This may look like a lot but what it’s doing is not too complicated. It keeps fetching the next page in the bucket until it finds the record with the key it’s looking for. What is perhaps interesting is what it returns when it doesn’t find the record(because the record hasn’t been inserted)– if there’s space, it indicates in SearchResult which page and row to insert the record in; if there isn’t any space, it returns what the last page it looked in was, which is meant to be used when creating an overflow page.

Methods in LinHash

We now know how to figure out where a record should be placed in a bucket(search_bucket) and how to place record in said location(write_record). An implementation of our hashtable’s putoperation arises quite naturally:

//  impl LinHash { ...
pub fn put(&mut self, key: &[u8], val: &[u8]) {
    let bucket_index = self.bucket(&key);
    match self.buckets.search_bucket(bucket_index, key.clone()) {
        SearchResult { page_id, row_num, val: old_val } => {
            match (page_id, row_num, old_val) {
                // new insert
                (Some(page_id), Some(pos), None) => {
                    self.buckets.write_record_incr(page_id, pos, key, val);
                    self.nitems += 1;
                },
                // case for update
                (Some(_page_id), Some(pos), Some(_old_val)) => {
                    panic!("can't use put to reinsert old item: {:?}", (key, val));
                },
                // new insert, in overflow page
                (Some(last_page_id), None, None) => { // overflow
                    self.buckets.allocate_overflow(bucket_index, last_page_id);
                    self.put(key, val);
                },
                _ => panic!("impossible case"),
            }
        },
    }

    self.maybe_split();
    self.buckets.write_ctrlpage((self.nbits, self.nitems, self.nbuckets));
}

The self.bucket call at the very top hashes the key and computes which bucket the item should go in. Remember that which bucket should go in depends on which how many bits we’re looking at and how many buckets we have. We covered how this works in part 1, so we won’t go into that now.

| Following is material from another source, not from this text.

First-principles data

bare Cu(111), SiH2I2 adsorbed on a full inhibitor layer of aniline (bound by aniline → C6H6N* + ½ H2; 5.4 per nm²), less one molecule per cell,, 1.48 nm² cell, gas at 10 Pa; transition-state theory on r²SCAN+rVV10 (remark: not checked against measurements; with estimated vibrations); common logarithm of the fraction of sites occupied by the intact molecule at equilibrium at 400 °C, disregarding reactions: -11.1
bare Ru(0001), tricarbonyl(trimethylenemethane)ruthenium adsorbed on a full inhibitor layer of C6H6 (bound by C6H6 → C6H6*; 2.5 per nm²), 1.57 nm² cell, gas at 10 Pa; transition-state theory on optB88-vdW//r²SCAN+rVV10 (remark: not checked against measurements; with estimated vibrations); common logarithm of the fraction of sites occupied by the intact molecule at equilibrium at 250 °C, disregarding reactions: -8.5
methylated amorphous SiO2 (a model of SiOCH), with 2.8 Si-CH3 and 1.4 OH per nm², RuO4 adsorbed on a full inhibitor layer of butanoic acid (bound by nPrCOOH + OH* → C4H7O2* + H2O; 0.7 per nm²), 1.45 nm² cell, gas at 10 Pa; transition-state theory on rev-vdW-DF2//r²SCAN+rVV10 (remark: not checked against measurements; one patch of a glass that a learned potential made; the slab may have a lower form; with estimated vibrations); common logarithm of the fraction of sites occupied by the intact molecule at equilibrium at 250 °C, disregarding reactions: -9.6
amorphous Si3N4 surface with 4.3 NH2 nm⁻² and 4.3 NH nm⁻², (cyclopentadienyl)tris(dimethylamido)hafnium adsorbed on a full inhibitor layer of pivalic acid (bound by tBuCOOH + NH2* → C5H9O2* + NH3; 3.4 per nm²), less one molecule per cell,, at a gas pressure of 10 Pa, in a 1.16 nm² simulation cell; transition-state theory on ωB97M-V//r²SCAN+rVV10 (remark: not checked against measurements; one patch of a glass that a learned potential made; the slab has a lower form; with estimated vibrations); common logarithm of the fraction of sites occupied by the intact molecule at equilibrium at 250 °C, disregarding reactions: -7.3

This is how maybe_split is implemented:

fn maybe_split(&mut self) -> bool {
    if self.split_needed() {
        self.nbuckets += 1;

        self.buckets.allocate_new_bucket();
        if self.nbuckets > (1 << self.nbits) {
            self.nbits += 1;
        }

        // Take index of last item added and subtract the 1 at the
        // MSB position. eg: after bucket 11 is added, bucket 01
        // needs to be split
        let bucket_to_split =
            (self.nbuckets-1) ^ (1 << (self.nbits-1));
        // Replace the bucket to split with a fresh, empty
        // page. And get a list of all records stored in the bucket
        let old_bucket_records =
            self.buckets.clear_bucket(bucket_to_split);

        // Re-hash all records in old_bucket. Ideally, about half
        // of the records will go into the new bucket.
        for (k, v) in old_bucket_records.into_iter() {
            self.reinsert(&k, &v);
        }
        return true
    }

    false
}

Limitations

Let me close by stating some of the limitations of this implementation. I’ve already hinted at the limitations of the cache eviction policy we use. Most real systems use LRU. The error handling story here is also not great– we should not be panicking when the client uses the datastructure incorrectly.

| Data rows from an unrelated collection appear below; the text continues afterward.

DFT results

According to SevenNet-0 (machine-learned potential), NbW$_2$Mo$_8$ in C2/m (-2.4% biaxial strain in the (010) plane) has an E$_{strain}$ of 12.32 meV per atom and an average in-plane stress (tensile positive) of -4.949 GPa. At the PET-MAD-S 1.6+D3(BJ) (machine-learned potential) level, InGaAlTe$_3$ in Cm (+2.4% biaxial strain in the (001) plane) shows an E$_{strain}$ of 6.273 meV per atom and an average in-plane stress (tensile positive) of 1.179 GPa. At the r2SCAN+D3(BJ) level, tellurantimony (antimony tritelluride) (+3.6% shear strain between [11-20] and [1-100]) shows an E$_{strain}$ of 3.825 meV per atom and a shear stress τ of 1.039 GPa. At the PBEsol level, P$_3$Cl$_{14}$Br in I4/m (-3% uniaxial strain along [110], other dimensions held) shows an E$_{strain}$ of 1.248 meV per atom and a uniaxial stress (tension positive) of -0.425 GPa.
Calculated properties

When Sc6Si2C (Fm-3m) is calculated with HSE12s, the theoretical band gap is 0.00 eV.
We ran r2SCAN+D3(BJ) on a (010)-oriented surface of Ta4CN (C2/m) (film thickness 7.7 Å) and found that its surface energy is 3.80 J/m².
We ran r2SCAN on the point defect Nb_Mo in intermetallic W3Mo (C2/m) (1-in-8 replacement) and found that its density of states within about 0.4 eV of the Fermi level is 0.455 states/eV per atom.
When the point defect Ta_V in rubidium vanadium arsenide Rb2VAs2 (Ibam) (1-in-6 replacement) is calculated with r2SCAN+rVV10, the net spin moment of the cell is 6 μB and the largest spin moment on one atom is 1.624 μB.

More importantly, our hashtable cannot handle concurrent accesses. We’re not using locks anywhere so, if multiple threads are inserting records, we almost certainly will see the data go out of whack.

Thanks to Kevin Butler for sending in corrections and suggestions.

[^1]: A much better way of doing cache eviction is to kick out the

least-recently used page. I chose FIFO queue just because it's
much simpler to implement.